Mr Gould: We have made some estimates. DFP is working with the public-sector Departments and their arm's-length bodies to get a more accurate understanding of how much we are talking about. Our initial estimates from DETI and DEL economists suggest the total could be in the region of £42 million a year, but we will have a much more accurate understanding once we do the analysis.

Ms Anna Lo: Does that mean that we should get £42 million back to Northern Ireland to support apprenticeships?

Mr Gould: Our understanding is that we would get at least that. This is where it becomes very technical, because it depends on how they model the Barnett formula.

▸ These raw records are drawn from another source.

Computed values

DFT (r2SCAN) run on O vacancy near the Si(001)/SiO2 boundary (model no. 2), 3.9 Å from interface 1 in a-SiO2, coordinated by 2 Si (remark: one site in one model; shallow levels aren't counted) finished: single stable charge state over the full range of EF in the Si gap = 0.00 e
DFT (r2SCAN) run on an N vacancy with added F near the interface of Si3N4 on Si(001), 0.1 Å into the Si from interface 1 (remark: one site in one model; shallow levels aren't counted) finished: single stable charge state over the full range of EF in the Si gap = 0.00 e
DFT (r2SCAN) run on a Si dangling bond (backed by two Si and one O) with P in place of the Si near the interface of HfO2/SiO2 on Si(001), 0.5 Å into the Si from interface 4, the lower (001) face of Si against SiO2 (remark: one site in one model; shallow levels aren't counted) finished: single stable charge state over the full range of EF in the Si gap = 0.00 e
HISS run on oxygen vacancy (V_O) in the vicinity of the Si2N2O/Si(001) interface, 0.1 Å into the Si from interface 2, Si coordination 2 (remark: one site in one model; shallow levels aren't counted) finished: single stable charge state over the full range of EF in the Si gap = 0.00 e
TASK run on O vacancy near the interface of a Hf0.5Zr0.5O2 and SiO2 bilayer on Si(001), Hf0.5Zr0.5O2 outermost, 1.8 Å into the amorphous Hf0.5Zr0.5O2 from interface 3, the second interface of SiO2 with Hf0.5Zr0.5O2, at a site bonded to 1 Hf + 1 Si (remark: one site in one model; shallow levels aren't counted) finished: single stable charge state over the full range of EF in the Si gap = 0.00 e
HISS run on Si dangling bond (backed by two Si and one O) with added O near the interface of HfO2 on Si(001), 0.5 Å into the silicon from its upper (001) interface with HfO2 (interface 1) (remark: one site in one model; shallow levels aren't counted; a lower structure may be missing; the passivant also bonds to other atoms) finished: single stable charge state over the full range of EF in the Si gap = -1 e
hybrid DFT (HSE06) run on oxygen vacancy (V_O) in the vicinity of the Si4O5N2/Si(001) interface, 0.6 Å from interface 1 in a-Si4O5N2, coordinated by 2 Si (remark: one site in one model; shallow levels aren't counted) finished: single stable charge state over the full range of EF in the Si gap = 0.00 e
hybrid DFT (HSE06) run on Si dangling bond (Si_3≡Si•) with added H near the Al2O3/Si(001) interface, depth 0.6 Å in the Si, lower (001) face against Al2O3, interface 2 (remark: one site in one model; shallow levels aren't counted; a lower structure may be missing) finished: single stable charge state over the full range of EF in the Si gap = 0.00 e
Computed values

MACE-MPA-0 (machine-learned potential) run on GaBAsSb (R3m), +0.8% biaxial strain in the (0001) plane finished: cell volume per atom = 21.2 Å^3/atom
RPBE run on rhombohedral Ba2 H1 N1 (R3̄m, rhombohedral), +1% (0001) biaxial strain finished: computed direct gap E_g,dir = 1.632 eV
GGA-PBEsol run on B1 KF finished: cell volume per atom = 18.7 Å^3/atom [experiment: volume 19.11 Å³/atom (diffraction)]
GGA-PBE run on hexagonal C1 N2 Nb2 W1 (P6̄m2, hexagonal) finished: computed E_g = 0.00 eV
r²SCAN run on rock-salt ZrC (Fm-3m), +0.75% biaxial strain in the (001) plane finished: density of states within about 0.2 eV of the Fermi energy = 0.133 states/eV per atom, Drude plasma energy ħω_p averaged over directions = 3.180 eV, in-plane Drude plasma frequency = 3.184 eV, (ρλ)_avg over directions = 33.12 10⁻¹⁶ Ω m², basal-plane ρλ = 32.83 10⁻¹⁶ Ω m², c-axis resistivity scaling figure of merit (ρ_0λ) = 33.71 10⁻¹⁶ Ω m²
r²SCAN run on CaC₂-I (I4/mmm, tetragonal), uniaxially strained by +1.5% along [110] finished: lattice parameter a = 3.897 Å, cell parameter along the c axis = 6.400 Å, density ρ = 2.191 g/cm^3, average nearest-neighbor distance = 1.694 Å, shortest C–X distance (X in the first shell) = 1.254 Å, distance from C to its farthest first-shell neighbor = 1.254 Å [experiment: unstrained CaC2 (C11 tetragonal, I4/mmm): density 2.22 g/cm³; unstrained CaC2 (tetragonal, I4/mmm): a = 3.878, c = 6.383 Å]
DFT-LDA run on trigonal Ba1 P2 Pb2 (P3̄m1, trigonal) finished: formation enthalpy = -0.37 eV/atom
GGA-PBEsol run on rhombohedral Na1 O2 Ti1 (R3̄m, rhombohedral), lattice fixed to that of NaScO₂ finished: average nearest-neighbor distance = 2.193 Å, average Ti-site bond length (6 nearest neighbors) = 2.107 Å
GGA-PBEsol run on alpha-Ta₂C (P3̄m1, trigonal) finished: basal-plane resistivity due to electron-phonon scattering at 300 K = 15.97 uOhm cm, ρ_ph(300 K) along c = 12.96 uOhm cm, electron-phonon coupling strength λ = 0.180, electronic MFP λ_e (T = 300 K) = 17.77 nm [experiment: resistivity 49 μΩ cm (293 K)]
GGA-PBEsol run on HfTaN2 (P-3m1) finished: lattice parameter a = 2.980 Å, cell parameter along the c axis = 5.813 Å, density ρ = 14.39 g/cm^3, average nearest-neighbor distance = 2.235 Å
MACE-MPA-0 (machine-learned potential) run on cubic Ti1 W7 (Im3̄m, cubic) finished: formation enthalpy = -0.08 eV/atom
BLYP+SOC run on tetragonal Ag1 Ti1 (P4/nmm, tetragonal) finished: computed E_g = 0.00 eV
MACE-MPA-0 (machine-learned potential) run on orthorhombic Nb1 Re1 (Cmme, orthorhombic) finished: cell volume per atom = 16.3 Å^3/atom
DFT-LDA run on hexagonal As1 Sr1 (P6̄2m, hexagonal) finished: cell volume per atom = 28.9 Å^3/atom
GGA-PBEsol run on NaCl-type LaP finished: isotropic Poisson ratio (VRH) = 0.253, longitudinal acoustic velocity (polycrystalline average) = 5.128 km/s, polycrystalline shear wave velocity = 2.949 km/s, Debye temperature from elastic constants = 326.3 K
r²SCAN run on NiAs-type SnCu (P63/mmc) finished: formation enthalpy = 0.01 eV/atom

## HfZrTiO6 [P3m1]
DFT (PBE) results
lattice parameter a: 3.566 Å
cell length c: 8.589 Å
volumetric mass density: 7.261 g cm⁻³
nearest-neighbor distance averaged over all atoms: 2.126 Å

## monoclinic Ti2ZrMoSi4 [Pm], uniaxial strain ε = -1% along [001]
DFT (PBE) results
volume per atom: 15.3 Å³ per atom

compound  symmetry  system  method  remark  result
Pt$_5$SbSi  P4/mmm, #123  -  LDA  -  density of states within about 0.4 eV of the Fermi energy 0.421 states/eV per atom
ordered Ba$_{0.2}$Sr$_{0.8}$  R$\bar{3}$m, #166  -  optB88-vdW  -  density of states within about 0.4 eV of the Fermi energy 1.313 states/eV per atom
CrWMo2As4I4  -  sheet  LDA  -  density of states within about 0.4 eV of the Fermi energy 0.536 states/eV per atom; degree of spin polarisation around E$_F$ 8.26 %; highest spin magnetic moment among all atomic sites 0.580 Bohr magnetons
CoNi2S4  I41/amd  Fe substituting for Co, 1 in 4  GGA-PBE  doubtful  density of states within about 0.4 eV of the Fermi energy 0.558 states/eV per atom
α-zirconium  -  -  SCAN  -  density of states within about 0.4 eV of the Fermi energy 0.988 states/eV per atom
CuPt-ordered GaAs$_{0.5}$Sb$_{0.5}$  -  selenium incorporated on the arsenic sublattice ($\mathrm{Se_{As}}$), substituted fraction x = 1/7  PBE+D3(BJ)  -  density of states within about 0.4 eV of the Fermi energy 0.115 states/eV per atom
In4NPAs2  R3m  neutral In vacancy (next to 1 N), 32-atom cell  GGA-PBEsol  -  density of states within about 0.4 eV of the Fermi energy 0.281 states/eV per atom
Mn-Fe-Ni compound MnFeNi  P3m1, #156  chromium incorporated on the iron sublattice ($\mathrm{Cr_{Fe}}$), 25% Cr-doped  GGA-PBE  -  density of states within about 0.4 eV of the Fermi energy 1.390 states/eV per atom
Formula & Space group & Theory & V/N [A^3/atom] & expt. \\
\hline
Na3CrF6 & P21/c & DFT-PBE & 12.9 & volume = 12.39 Å³/atom (diffraction) \\
PtS & P4$_2$/mmc & HSE06+D3 & 18.0 & volume = 18.36 Å³/atom (diffraction) \\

{"formula": "rhombohedral Ni₂AgSi₄", "sg": "No. 166", "xc": "DFT (r2SCAN)", "stiffness coefficient c11 [GPa]": 247, "stiffness coefficient c12 [GPa]": 113, "stiffness coefficient c13 [GPa]": 62.6, "stiffness coefficient c33 [GPa]": 273, "stiffness coefficient c44 [GPa]": 38.3, "stiffness coefficient c14 [GPa]": 0.5}
{"formula": "monoclinic SrMo₂O₂(P₂O₇)₂", "sg": "No. 14", "xc": "r2SCAN+U", "stiffness coefficient c44 [GPa]": 29.7, "stiffness coefficient c55 [GPa]": 44.9, "stiffness coefficient c66 [GPa]": 48.5, "stiffness coefficient c15 [GPa]": -14.1, "stiffness coefficient c25 [GPa]": 0.6, "stiffness coefficient c35 [GPa]": -24.3}
{"formula": "cubic V₄Al₄₁", "sg": "No. 216", "xc": "DFT (r2SCAN)", "stiffness coefficient c11 [GPa]": 138, "stiffness coefficient c12 [GPa]": 75.3, "stiffness coefficient c44 [GPa]": 69.6}
{"formula": "MnTi2Se6", "sg": "C2/m", "xc": "r2SCAN+rVV10", "stiffness coefficient c44 [GPa]": 30.2, "stiffness coefficient c55 [GPa]": 18.5, "stiffness coefficient c66 [GPa]": 20.8, "stiffness coefficient c15 [GPa]": 5.2, "stiffness coefficient c25 [GPa]": 6.6, "stiffness coefficient c35 [GPa]": 22.5}
{"formula": "hexagonal V₄ZnC₂Sb", "sg": "No. 187", "xc": "DFT (r2SCAN)", "stiffness coefficient c11 [GPa]": 275, "stiffness coefficient c12 [GPa]": 106, "stiffness coefficient c13 [GPa]": 92.7, "stiffness coefficient c33 [GPa]": 253, "stiffness coefficient c44 [GPa]": 75.0}
{"formula": "triclinic MgFe₂SbO₆", "sg": "No. 1", "xc": "r2SCAN+U", "stiffness coefficient c11 [GPa]": 286, "stiffness coefficient c12 [GPa]": 144, "stiffness coefficient c13 [GPa]": 115, "stiffness coefficient c22 [GPa]": 283, "stiffness coefficient c23 [GPa]": 105, "stiffness coefficient c33 [GPa]": 271}
{"formula": "rhombohedral ordered Zr₀.₇₅Ti₀.₂₅S₂", "sg": "No. 166", "xc": "r2SCAN+rVV10", "stiffness coefficient c11 [GPa]": 141, "stiffness coefficient c12 [GPa]": 29.0, "stiffness coefficient c13 [GPa]": 10.0, "stiffness coefficient c33 [GPa]": 33.6, "stiffness coefficient c44 [GPa]": 3.9, "stiffness coefficient c14 [GPa]": 1.1}
{"formula": "Ga8BiAs7", "sg": "F-43m", "xc": "DFT (r2SCAN)", "stiffness coefficient c11 [GPa]": 107, "stiffness coefficient c12 [GPa]": 46.3, "stiffness coefficient c44 [GPa]": 54.6}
Simulation summary

compound  functional  work of separation [J/m²]  work of adhesion (at most twice the metal's surface energy) [J/m²]  contact angle [degrees]  spacing [Å]
Zn(0001) on HfC(001) (rock salt structure)  r2SCAN+rVV10  1.70  1.15  0  2.52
Calculated properties

PBEsol gives the (10-10) surface of wurtzite CuCl in P63mc (10.0 Å film) a conduction band minimum below the vacuum level of 4.2 eV.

Calculated properties

When a ZnSnAs2(101) (I-42d)/ZnGeAs2(101) (I-42d) junction, fit 2 is calculated with r²SCAN+rVV10, the interface separation work (W_sep) is 1.68 J/m², the minimum distance across the interface is 2.42 Å and the interface dipole energy is -0.06 eV. When a Si(100) (Fd-3m)/CdSe(100) (F-43m) junction is calculated with r²SCAN+rVV10, the interface separation energy is 1.58 J/m², the minimum interfacial distance is 2.28 Å and the interface dipole potential is -0.48 eV. We ran r²SCAN+rVV10 on a Pd7Se2(001) (P2_1/c)/GaAs(110) (F-43m) junction (remark: this method failed a lab check: work of separation) and found that its interface separation energy is 1.65 J/m². We ran r²SCAN+rVV10 on P-6m2 NbN(10-10) on I-42d CuAlTe2(110) (remark: this method failed a lab check: work of separation) and found that its interface separation energy is 0.68 J/m². When a HfZrO4(101) (P-1) [baddeleyite (-101)]/ZnO(10-10) (P6_3mc) junction is calculated with r²SCAN+rVV10, the interface separation energy is 1.86 J/m², the minimum interfacial distance is 1.98 Å and the interface dipole potential is 0.40 eV. When a Bi2Se3(0001) (R-3m)/CuSbS2(001) (Pnma) junction is calculated with r²SCAN+rVV10, the interface separation energy is 0.37 J/m², the minimum interfacial distance is 3.31 Å and the interface dipole potential is 0.65 eV. We ran r²SCAN+rVV10 on a ZnTiO3(0001) (R-3)/SrCaSi(100) (Pnma) junction and found that its interface separation energy is 2.31 J/m², its minimum interfacial distance is 2.39 Å and its interface dipole potential is 1.57 eV. When Co(0001) on Ni2Si(101) (Co2Si structure) is calculated with r²SCAN+rVV10 (remark: this method failed its lab check), the work of interfacial separation per unit area is 4.00 J/m², the work of adhesion (limited to the metal's work of cohesion) is 4.00 J/m² and the Young contact angle θY is 55 °. We ran r²SCAN+rVV10 on a Ga2Te5(100) (I4/m)/CaMg2Sb2(0001) (P-3m1) junction and found that its interface separation energy is 0.35 J/m², its minimum interfacial distance is 2.89 Å and its interface dipole potential is 0.54 eV. We ran r²SCAN+rVV10 on WSi2(001) with a Sc(0001) overlayer (remark: this method failed its lab check) and found that its work of interfacial separation per unit area is 4.09 J/m², its work of adhesion (limited to the metal's work of cohesion) is 3.00 J/m² and its Young contact angle θY is 0 °. We ran r²SCAN+rVV10 on Ti(0001) on IrO2(110) (rutile structure) (remark: this method failed its lab check) and found that its work of interfacial separation per unit area is 6.00 J/m², its work of adhesion (limited to the metal's work of cohesion) is 4.81 J/m² and its Young contact angle θY is 0 °. We ran r²SCAN+rVV10 on β-gallia-structured Al2O3(100) with a Cu(001) overlayer (remark: this method failed a lab check: a work of adhesion's change between two substrates) and found that its work of interfacial separation per unit area is 0.62 J/m², its work of adhesion (limited to the metal's work of cohesion) is 0.62 J/m² and its Young contact angle θY is 134 °. In experiments on Cu on Al2O3 (α), the work of adhesion is 0.475 J/m² (solid metal, hydrogen atmosphere, high temperature, contact angle).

That is why we are working with our colleagues at DFP to maximise the return for Northern Ireland.

Ms Lo: OK. I presume that we do not have a large number of private companies in Northern Ireland that will have to pay the 0·5%?

Mr Gould: Our calculations are that, if companies pay the median wage, any company with about 125 employees or more would be eligible. If they pay the minimum wage, we think that the company numbers are about 225, so anybody employing more than that. I think that there will be quite a few. If we look at sectors such as information technology, where there may be fewer people but higher wages, those numbers change again.

Ms Lo: Right. So it is not based on the number of people; it is about their pay.

Mr Gould: Yes, it is based on the annual pay bill.

Ms Lo: Oh. Thank you, Chair.

The Chairperson (Mr Swann): Michael and Joyce, thank you very much.